Teaching kids to crochet and/or knit

Looking for a craft to teach your children? A craft which will teach them focus, goal setting and accomplishment as well as design planning and follow through? Sounds like a tall order, right? Nope, the answer is as simple as teaching them to crochet or knit.

It is not only a great way to bond with your children, you are teaching them a life long skill that they will use time and time again.


Crocheting is a great place to start, particularly for younger children, because it uses a single needle. Children as young as four can be taught to crochet.

Required crochet supplies include:
  • Size J hook
  • Favorite color worsted weight yarn
  • Beginner pattern

Hooks come in a variety of materials from metal to plastic. Lighter weight hooks are often easier for small hands to use effectively. It’s easier to teach a child to crochet if you’re sitting side by side so a couch is ideal, just make sure the television is off or they won’t be paying attention. It is important to note whether your child is left handed or right handed as the pattern directions will vary.

Beginner patterns are usually blankets or placemats. Remember to start small, be prepared for frustration in the beginning and set a mental time limit or create a goal – for example, let’s start with a 4X4 square so they feel like they’ve accomplished something when they finish.

Before beginning any project it’s important to master a few knots, practice them, and make your yarn skein into a yarn ball.


Like crochet, knitting is a great way to teach children focus, give them a sense of accomplishment, and is a great way for children to keep busy as an alternative to a television, computer or video game.

Knitting supplies:
  • Size ten knitting needles
  • Yarn, preferably wool
  • A knitting pattern or project

Easy knitting patterns include a scarf, a potholder, or a hat. Begin like crocheting with your child sitting next to you somewhere comfortable. Sometimes it helps to have your child sitting in your lap so they can emulate your hand motions.

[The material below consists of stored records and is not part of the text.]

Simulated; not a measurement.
{"material": "amorphous SiO₂/largely crystalline HfO₂ with an oxide layer of 50% La and 50% Ta", "family": "dipole layers between amorphous silica and largely crystalline hafnia", "design": {"dopant": "La", "codopant": "Ta", "share": 50}, "added_cations_1e14_per_cm2": {"La": 3.63, "Ta": 3.63}, "method": "Learned potentials made this structure. NEP89 quenched the two films, and PET-MAD relaxed them, and then, with every mass set to 25 u, melted the middle of the stack at 5000 K, held it at 3200 K for 4.5 ps, cooled it to 1400 K in 9 ps and then to 100 K, and relaxed it. r²SCAN at 500 eV (PAW, Γ point, dipole correction) then relaxed it for up to 12 steps, towards 0.12 eV/Å. Atoms tagged 0 stayed where the potentials put them, and those tagged 2 moved as one body. The undoped stacks' and crystalline oxides' values were calculated beforehand in the DFT code, with the same PAW files. A threshold shift is the vacuum step of a blank, which is the same stack with a layer of HfO₂, less this stack's.", "check_against_measurements": "This method missed its check: for six elements, differences between mean shifts were 0.32 V off, where 0.25 was allowed and predicting no change gives 0.44. That supports a large change's direction, and not its size. The other quantities are unchecked.", "limits": "There is no silicon channel, gate metal or fixed charge, and the layer was put at the interface by hand. The potentials have no explicit long-range electrostatics. PET-MAD's energies favour large dipoles more than r²SCAN's do, so it probably exaggerates differences between layers. The slab's free faces can set its gap. The melt's height is fixed by an assumed volume for each oxide, which the added thickness mostly repeats.", "note": "This is one small glass. Its step scatters from glass to glass by 0.6 to 1.2 V, depending on the layer, so only the mean of many is a prediction. A state's shares are as the DFT code divides it among the atoms, and another division would give other shares.", "zero_of_the_shifts": "The blank only adds HfO₂ to HfO₂, which should shift nothing, yet its vacuum step lies 0.26 ± 0.05 V from that of the stack with no layer, for an unknown cause. So the zero of these shifts is unsure by about that much, and those from the blank were mostly more negative than the measured ones.", "threshold_shift_of_all_cells_V": {"mean": -0.384, "standard_error": 0.066, "cells": 128, "mean_from_the_stack_with_no_layer": -0.119}, "r2SCAN": {"vacuum_step_hafnia_less_silica_eV": -1.291, "slab_gap_eV": 4.076, "highest_filled_state_shares": {"O": 0.94, "Si": 0.02, "Hf": 0.0, "Ta": 0.0, "La": 0.03}, "lowest_empty_state_shares": {"O": 0.37, "Si": 0.01, "Hf": 0.17, "Ta": 0.44, "La": 0.01}, "threshold_shift_V": -0.137, "largest_force_left_eV_per_angstrom": 0.085, "dopants": {"La": {"effective_coordination_number": 6.52, "oxygen_bond_angstrom": 2.5, "share_of_its_oxygens_on_Si": 0.47, "share_of_its_oxygens_on_Hf": 0.32}, "Ta": {"effective_coordination_number": 5.0, "oxygen_bond_angstrom": 1.947, "share_of_its_oxygens_on_Si": 0.2, "share_of_its_oxygens_on_Hf": 0.55}}, "Si_O_Si_bridges": 43, "oxygens_on_one_Si": 10, "O_O_bonds": 0}, "structure_from_the_learned_potentials": {"cell_angstrom": [10.5, 10.5, 30.0], "elements": "O Si Si Si O O O Si O O O Si Si O Si O Si Si Si O Si O O Si O O O Si Si O O O O O Si O O Si O O Si O O O O Si O O Si O O O O Si O Si O O O Si Si O O Si O O O O O O O O O O O O O O O Hf O O O Hf O O O Hf O O Hf O Hf O O O O Hf O O O Hf O O Hf O O Hf Hf Hf O O O Hf O Hf O O O O O Hf Hf Hf Hf O O O Hf Hf O O Hf O O O Hf Hf Hf O Hf O O O Ta La O Ta O O O O Ta O O La O Ta La La O O O O O O O O", "tags": "001111000001101110010001101001100011101001111100110101001111100011011110122121111112121212212111211222211221211221212212121221111222122211212221111111111111111111111111", "positions_angstrom": [[3.377, 3.662, 6.127], [4.443, 4.417, 7.11], [7.135, 6.592, 9.308], [6.196, 4.828, 11.666], [7.71, 9.879, 11.641], [2.593, 0.775, 11.746], [4.053, 10.207, 8.575], [3.452, 9.07, 7.572], [10.32, 10.194, 5.94], [0.429, 7.787, 7.223], [9.6, 4.135, 7.438], [3.181, 9.847, 12.153], [4.901, 0.127, 9.858], [0.727, 4.237, 5.483], [7.303, 1.989, 16.052], [4.66, 1.701, 9.963], [0.736, 7.962, 11.476], [1.226, 7.245, 8.572], [0.24, 4.218, 8.557], [10.251, 4.662, 13.776], [5.361, 7.169, 7.055], [0.87, 9.965, 8.395], [9.397, 2.346, 5.449], [8.348, 8.325, 11.538], [0.568, 1.368, 10.325], [4.699, 8.564, 6.668], [7.748, 4.231, 11.62], [9.644, 3.925, 5.851], [10.428, 0.563, 9.07], [2.136, 8.671, 11.792], [9.096, 10.283, 9.519], [4.219, 6.012, 6.988], [7.773, 5.666, 8.082], [6.551, 6.678, 6.063], [1.711, 2.018, 11.316], [5.005, 3.839, 11.206], [9.94, 3.792, 9.992], [0.819, 9.331, 6.895], [5.932, 5.351, 13.138], [2.749, 7.837, 8.41], [1.814, 3.294, 6.329], [8.176, 7.591, 10.081], [1.327, 2.71, 12.736], [7.983, 1.914, 10.45], [7.597, 3.458, 15.475], [0.463, 6.162, 13.744], [6.019, 4.172, 6.718], [0.948, 5.666, 8.668], [7.795, 0.315, 10.299], [6.462, 10.452, 9.491], [9.992, 1.498, 7.817], [7.819, 7.575, 12.817], [1.41, 1.772, 5.919], [4.103, 3.195, 10.047], [2.364, 9.515, 6.444], [7.235, 5.285, 6.573], [9.854, 7.026, 14.57], [2.548, 3.131, 10.511], [0.589, 7.812, 9.905], [8.825, 3.154, 11.077], [10.496, 3.061, 13.582], [4.112, 3.984, 8.635], [5.928, 7.349, 8.583], [10.37, 1.303, 6.235], [1.877, 6.301, 14.43], [9.383, 2.559, 12.503], [1.483, 3.366, 7.927], [9.91, 8.795, 11.896], [4.514, 9.773, 11.204], [6.297, 5.863, 10.449], [0.594, 6.512, 12.165], [8.346, 4.826, 5.456], [3.662, 1.519, 18.732], [3.562, 5.323, 22.733], [0.061, 0.072, 22.73], [3.548, 9.507, 18.892], [7.061, 7.85, 22.543], [5.298, 3.933, 20.66], [3.833, 4.126, 18.588], [3.538, 8.105, 20.461], [5.356, 6.704, 20.892], [1.836, 1.392, 20.763], [1.812, 6.686, 20.831], [0.062, 3.849, 24.119], [8.687, 9.074, 16.934], [8.81, 2.555, 24.49], [8.888, 4.003, 20.616], [1.812, 1.186, 23.013], [8.545, 6.296, 17.057], [5.311, 7.808, 24.498], [3.562, 3.848, 24.116], [10.444, 1.298, 18.891], [5.314, 1.185, 23.013], [10.115, 3.76, 18.313], [0.093, 6.484, 18.95], [8.837, 1.524, 20.951], [3.56, 2.596, 22.529], [8.752, 10.41, 18.485], [5.23, 1.43, 20.831], [1.816, 4.995, 24.55], [3.562, 0.07, 22.727], [8.812, 6.441, 23.03], [1.811, 2.555, 24.484], [3.352, 1.296, 15.721], [2.006, 5.486, 18.985], [8.812, 10.252, 24.547], [0.063, 5.325, 22.737], [7.068, 8.126, 20.515], [0.061, 9.105, 24.125], [1.788, 0.071, 19.123], [3.64, 6.661, 19.068], [5.312, 2.554, 24.485], [0.054, 2.6, 22.532], [8.8, 5.328, 19.074], [5.312, 4.994, 24.548], [0.057, 7.988, 20.399], [0.053, 7.852, 22.544], [8.809, 7.809, 24.505], [5.608, 6.423, 17.256], [7.06, 2.598, 22.53], [7.067, 4.164, 18.863], [8.811, 1.188, 23.015], [7.129, 2.738, 20.402], [5.314, 6.437, 23.026], [7.063, 3.847, 24.118], [1.764, 9.2, 20.665], [5.343, 9.264, 20.698], [1.896, 3.068, 17.147], [5.283, 0.149, 19.219], [3.562, 9.103, 24.122], [7.064, 5.323, 22.735], [1.813, 10.25, 24.544], [10.456, 2.717, 20.4], [5.311, 10.25, 24.545], [1.809, 7.809, 24.497], [8.814, 4.996, 24.551], [5.406, 5.436, 19.212], [3.581, 2.838, 20.355], [7.062, 9.103, 24.124], [1.751, 3.878, 20.252], [1.812, 6.438, 23.027], [7.063, 0.07, 22.73], [3.56, 7.848, 22.542], [8.865, 6.711, 20.89], [0.217, 2.307, 17.032], [3.746, 6.382, 15.664], [1.224, 0.58, 16.987], [2.217, 10.204, 15.329], [0.009, 2.446, 15.089], [7.184, 6.706, 19.113], [7.127, 1.089, 19.141], [5.811, 2.009, 16.905], [7.147, 7.61, 17.17], [8.746, 9.228, 20.222], [6.655, 9.147, 18.455], [7.765, 5.529, 14.458], [2.602, 8.694, 16.268], [3.944, 2.68, 16.84], [0.347, 7.639, 16.66], [8.469, 9.485, 14.376], [4.189, 4.099, 15.772], [1.934, 6.0, 17.09], [7.274, 0.749, 15.009], [3.326, 9.816, 13.759], [0.506, 9.788, 14.765], [6.857, 7.808, 15.361], [8.67, 1.531, 17.025], [0.242, 9.219, 18.676]]}, "structure_after_r2SCAN": {"cell_angstrom": [10.5, 10.5, 30.0], "elements": "O Si Si Si O O O Si O O O Si Si O Si O Si Si Si O Si O O Si O O O Si Si O O O O O Si O O Si O O Si O O O O Si O O Si O O O O Si O Si O O O Si Si O O Si O O O O O O O O O O O O O O O Hf O O O Hf O O O Hf O O Hf O Hf O O O O Hf O O O Hf O O Hf O O Hf Hf Hf O O O Hf O Hf O O O O O Hf Hf Hf Hf O O O Hf Hf O O Hf O O O Hf Hf Hf O Hf O O O Ta La O Ta O O O O Ta O O La O Ta La La O O O O O O O O", "tags": "001111000001101110010001101001100011101001111100110101001111100011011110122121111112121212212111211222211221211221212212121221111222122211212221111111111111111111111111", "positions_angstrom": [[3.377, 3.662, 6.127], [4.443, 4.417, 7.11], [7.16, 6.602, 9.296], [6.271, 4.828, 11.714], [7.786, 9.759, 11.621], [2.679, 0.54, 11.432], [4.053, 10.207, 8.575], [3.452, 9.07, 7.572], [10.32, 10.194, 5.94], [0.429, 7.787, 7.223], [9.6, 4.135, 7.438], [3.375, 9.702, 11.966], [5.017, 0.123, 9.771], [0.727, 4.237, 5.483], [7.889, 1.788, 15.957], [4.814, 1.704, 9.93], [0.874, 7.896, 11.44], [1.226, 7.245, 8.572], [0.24, 4.218, 8.557], [10.69, 4.526, 13.728], [5.361, 7.169, 7.055], [0.87, 9.965, 8.395], [9.397, 2.346, 5.449], [8.481, 8.246, 11.476], [0.579, 1.387, 10.297], [4.699, 8.564, 6.668], [7.814, 4.175, 11.728], [9.644, 3.925, 5.851], [10.428, 0.563, 9.07], [2.337, 8.488, 11.722], [9.145, 10.25, 9.541], [4.219, 6.012, 6.988], [7.773, 5.666, 8.082], [6.551, 6.678, 6.063], [1.845, 1.865, 11.212], [5.077, 3.862, 11.201], [9.943, 3.792, 9.993], [0.819, 9.331, 6.895], [6.014, 5.327, 13.213], [2.749, 7.837, 8.41], [1.814, 3.294, 6.329], [8.255, 7.597, 9.99], [1.567, 2.431, 12.696], [8.053, 1.854, 10.568], [8.149, 3.261, 15.356], [0.83, 6.041, 13.62], [6.019, 4.172, 6.718], [0.948, 5.666, 8.668], [7.851, 0.262, 10.331], [6.575, 10.463, 9.408], [9.992, 1.498, 7.817], [8.068, 7.358, 12.705], [1.41, 1.772, 5.919], [4.201, 3.181, 10.036], [2.364, 9.515, 6.444], [7.235, 5.285, 6.573], [10.204, 6.87, 14.454], [2.653, 3.044, 10.484], [0.592, 7.836, 9.886], [8.906, 3.12, 11.124], [10.795, 2.919, 13.542], [4.112, 3.984, 8.635], [5.928, 7.349, 8.583], [10.37, 1.303, 6.235], [2.252, 6.246, 14.274], [9.582, 2.573, 12.514], [1.483, 3.366, 7.927], [10.055, 8.735, 11.908], [4.721, 9.667, 11.062], [6.417, 5.87, 10.503], [0.802, 6.401, 12.042], [8.346, 4.826, 5.456], [4.237, 1.168, 18.57], [4.194, 5.002, 22.542], [0.693, -0.249, 22.539], [4.147, 9.148, 18.726], [7.692, 7.53, 22.352], [5.922, 3.614, 20.471], [4.472, 3.765, 18.392], [4.152, 7.753, 20.276], [5.974, 6.388, 20.703], [2.466, 1.073, 20.606], [2.428, 6.365, 20.636], [0.694, 3.528, 23.928], [9.233, 8.795, 16.848], [9.442, 2.234, 24.299], [9.496, 3.687, 20.475], [2.443, 0.865, 22.822], [9.144, 6.006, 16.908], [5.942, 7.487, 24.308], [4.194, 3.527, 23.925], [11.081, 1.008, 18.75], [5.945, 0.864, 22.822], [10.74, 3.48, 18.212], [0.725, 6.172, 18.754], [9.471, 1.188, 20.744], [4.192, 2.276, 22.338], [9.425, 10.158, 18.367], [5.845, 1.115, 20.649], [2.447, 4.675, 24.359], [4.193, -0.251, 22.536], [9.443, 6.12, 22.839], [2.442, 2.234, 24.293], [3.924, 0.991, 15.626], [2.613, 5.136, 18.75], [9.444, 9.931, 24.356], [0.694, 5.004, 22.546], [7.642, 7.816, 20.33], [0.692, 8.784, 23.934], [2.427, -0.248, 18.986], [4.258, 6.288, 18.9], [5.943, 2.233, 24.294], [0.686, 2.28, 22.341], [9.415, 5.028, 18.934], [5.944, 4.674, 24.358], [0.684, 7.667, 20.206], [0.684, 7.531, 22.353], [9.44, 7.488, 24.314], [6.208, 6.023, 17.031], [7.692, 2.278, 22.339], [7.713, 3.826, 18.687], [9.443, 0.867, 22.824], [7.745, 2.404, 20.209], [5.945, 6.116, 22.836], [7.695, 3.526, 23.927], [2.384, 8.885, 20.509], [5.934, 8.961, 20.57], [2.483, 2.824, 17.043], [5.868, -0.194, 19.055], [4.193, 8.783, 23.931], [7.695, 5.003, 22.544], [2.444, 9.93, 24.353], [11.083, 2.438, 20.246], [5.942, 9.929, 24.354], [2.44, 7.488, 24.306], [9.445, 4.676, 24.36], [6.025, 5.096, 19.01], [4.204, 2.509, 20.177], [7.693, 8.782, 23.934], [2.39, 3.56, 20.079], [2.443, 6.117, 22.836], [7.694, -0.251, 22.539], [4.191, 7.527, 22.351], [9.495, 6.387, 20.696], [0.805, 2.049, 16.913], [4.329, 6.067, 15.321], [1.758, 0.327, 16.816], [2.724, 9.95, 15.202], [0.432, 2.283, 15.023], [7.771, 6.359, 18.951], [7.723, 0.71, 18.985], [6.406, 1.801, 16.8], [7.72, 7.292, 17.051], [9.339, 8.884, 20.013], [7.111, 8.738, 18.31], [8.154, 5.312, 14.312], [3.211, 8.423, 16.052], [4.533, 2.408, 16.687], [0.947, 7.335, 16.478], [8.96, 9.219, 14.34], [4.696, 3.788, 15.542], [2.581, 5.699, 16.876], [7.856, 0.569, 14.904], [3.685, 9.746, 13.532], [0.997, 9.478, 14.693], [7.344, 7.557, 15.266], [9.239, 1.324, 16.942], [0.881, 8.92, 18.504]]}, "run_times": ["melt and quench of 2 cells with the learned potential PET-MAD, 64 runs (168 atoms): 2,310 to 6,753 s each on 4 vCPUs (AMD EPYC, Intel Xeon).", "r²SCAN relaxation, 128 runs (168 atoms): 128 to 709 s each on 16 vCPUs (AMD EPYC, Intel Xeon).", "HSE06 single point, 4 runs (168 atoms): 451 to 754 s each on 16 vCPUs (AMD EPYC)."]}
"Ca4Al6O13", "space_group": "I-43m", "lattice_lengths_A": [8.784, 8.784, 8.784], "face": "(100)", "cells_in_the_ending": 1, "outer_planes_before_relaxing": "CaO, Al at 1.0 Å, CaO₃ at 1.9 Å, O₂ at 2.4 Å (the cut goes through a plane of Ca₂O₄, and leaves it partly filled, with CaO)", "on_the_relaxed_bare_face": "each element's outermost atom lies at a depth of 0.0 Å for O, 0.1 Å for Ca and 0.6 Å for Al", "hse06_gap_eV": 5.6, "r2scan_rvv10_gap_without_spin_orbit_coupling_eV": 4.43, "spin_orbit_coupling_included": false, "bare_ionisation_energy_eV": 6.26, "bare_electron_affinity_eV": 0.67}, "film": {"formula": "ZrGe2", "space_group": "Cmcm", "lattice_lengths_A": [3.81, 15.131, 3.762], "face": "(010)", "cells_in_the_ending": 1, "outer_planes_before_relaxing": "Zr, Ge at 0.7 Å, Ge at 2.5 Å", "on_the_relaxed_bare_face": "each element's outermost atom lies at a depth of 0.0 Å for Ge and 0.1 Å for Zr", "note": "The lattice lengths are the unstrained crystal's, and the bare levels the strained film's.", "bare_work_function_eV": 3.6}, "fit": "5 cells of ZrGe₂(010) on 1 of Ca₄Al₆O₁₃(100), with [201] along [001], in 77.2 Å² and 175 atoms; the film is strained by +4.4% and +3.1% in the plane and −2.5% along its normal", "values": {"electron_barrier_eV": 0.82, "hole_barrier_eV": 4.78, "work_of_separation_J_per_m2": 1.12, "shortest_distance_across_A": 2.01, "interface_dipole_eV": 2.11}, "standard_errors": {}, "definitions": {"electron_barrier_eV": "The substrate's conduction edge less the Fermi level.", "hole_barrier_eV": "The Fermi level less the substrate's valence edge.", "work_of_separation_J_per_m2": "The energy to part the interface into two relaxed slabs, with the film still strained.", "shortest_distance_across_A": "The shortest distance between an atom of the substrate and one of the film.", "interface_dipole_eV": "How far joining raises the film's levels against the substrate's, from where a common vacuum level puts them."}, "search": ["the learned potential PET-MAD, with D3's dispersion, relaxed 64 placings of 3 pairs of endings, and has a work of separation of 1.06 J/m² for this one", "Ca₄Al₆O₁₃ ends, before relaxing and in one cell of its face, in CaO, Al at 1.0 Å, CaO₃ at 1.9 Å, O₂ at 2.4 Å (the cut goes through a plane of Ca₂O₄, and leaves it partly filled, with CaO)", "ZrGe₂ ends, before relaxing and in one cell of its face, in Zr, Ge at 0.7 Å, Ge at 2.5 Å"], "other_endings": ["in the same DFT with ZrGe₂ ending in Ge₂, Zr at 2.2 Å, Ge at 2.9 Å, which ranks 0.34 J/m² behind: electron barrier 3.47 eV, hole barrier 2.12 eV, dipole +0.95 eV and work of separation 0.79 J/m², with a bare work function of 5.10 eV for ZrGe₂ and Ge–O nearest across (its joined cell's furthest atom, of Ca, moved 1.75 Å; less sure, for a rearranged joined cell and a rearranged bare slab)", "in the same DFT with ZrGe₂ ending in Ge, Zr at 0.7 Å, Ge₂ at 2.9 Å, which ranks 0.40 J/m² behind: electron barrier 2.51 eV, hole barrier 3.08 eV, dipole +1.03 eV and work of separation 0.65 J/m², with a bare work function of 4.21 eV for ZrGe₂ and Zr–O nearest across (its joined cell's furthest atom, of Ca, moved 2.15 Å; less sure, for a rearranged joined 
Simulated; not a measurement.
{"material": "MoIr on ZnO(10-10)", "family": "contacts to zinc oxide and gallium oxide", "design": {"semiconductor": "ZnO", "face": "(10-10)", "contact": "MoIr"}, "name": "MoIr on ZnO(10-10)", "semiconductor": "ZnO", "semiconductor_face": "(10-10)", "contact": "MoIr", "contact_structure": "relaxed from COD 1523679", "contact_space_group": "Pmma", "spin": "none, so any magnetic order is left out", "terminating_element": null, "segregated_element": null, "method": "Periodic cells of alternating semiconductor and contact, each with two interfaces and its own orientation of the contact, which takes the strain. The learned potential PET-MAD chose each cell's endings and arrangement. Our DFT code then relaxed all but the semiconductor's middle in r²SCAN (PAW, 480 eV). A barrier joins r²SCAN's Fermi level to the bulk's HSE06 band edges through the electrostatic potential in that middle, with spin–orbit coupling in the valence edge. It and the interface energy are means of the cell's two interfaces. The interface energy is against the bulk semiconductor and the strained contact, whose strain energy is the learned potential's, at the chemical potentials given, which are in the middle of any range that is left free, and against the pure element for any added atoms. That with no reservoir has each cell at the potentials that favour it least, of those that the two crystals allow. A relaxation has settled once its forces are under 0.12 eV/Å and the next step promises under 0.03 eV, or once they are under 0.35 eV/Å and two steps have gained under 0.03 eV.", "check_against_measurements": {"summary": "This method failed its comparison with measurements on such contacts. Against published electron barriers of 28 contacts on ZnO and β-Ga₂O₃, it was 0.57 eV off (root mean square), and 0.28 eV too low on average. The difference between two contacts was 0.75 eV off, which is worse than the 0.25 eV of predicting none, as it makes barriers vary with the metal far more than measured ones do. Compounds and interface energies are unchecked. That comparison came before the search was made to favour stoichiometric faces, and a rerun of most of its cases was still worse than predicting none. The calculated gaps of ZnO and β-Ga₂O₃ are only 2.50 and 4.19 eV, against a measured 3.35 (as quoted in Allen's thesis, University of Canterbury, 2008) and 4.88 (as quoted by Mock et al., Physical Review B 96, 245205, 2017), so hole barriers are probably too low. So these values are this method's, and aren't known to be a real contact's.", "properties": {}}, "notes": ["every interface is clean and at 0 K; the search lets the outer 3 to 4 Å of each crystal mix, which for a reactive metal can take up most or all of the contact, as that may be only 11 Å thick", "the search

Like crochet needles it helps small hands if the needles are larger and if they are lightweight. Additionally, choose needles which have rounded tips rather than sharp pointed tips.

Patience is required when teaching knitting or crocheting. Knots can be difficult for small hands to master. If you become frustrated they will too. Knitting and crocheting are a fantastic way to bond with your child and to teach them the joy of crafting, the joy of creating something with their own two hands.

If your children are reluctant to learn, you could encourage them and let them know that it is not that hard AND they can make great gifts for friends and family…Grandma would LOVE it too I am sure!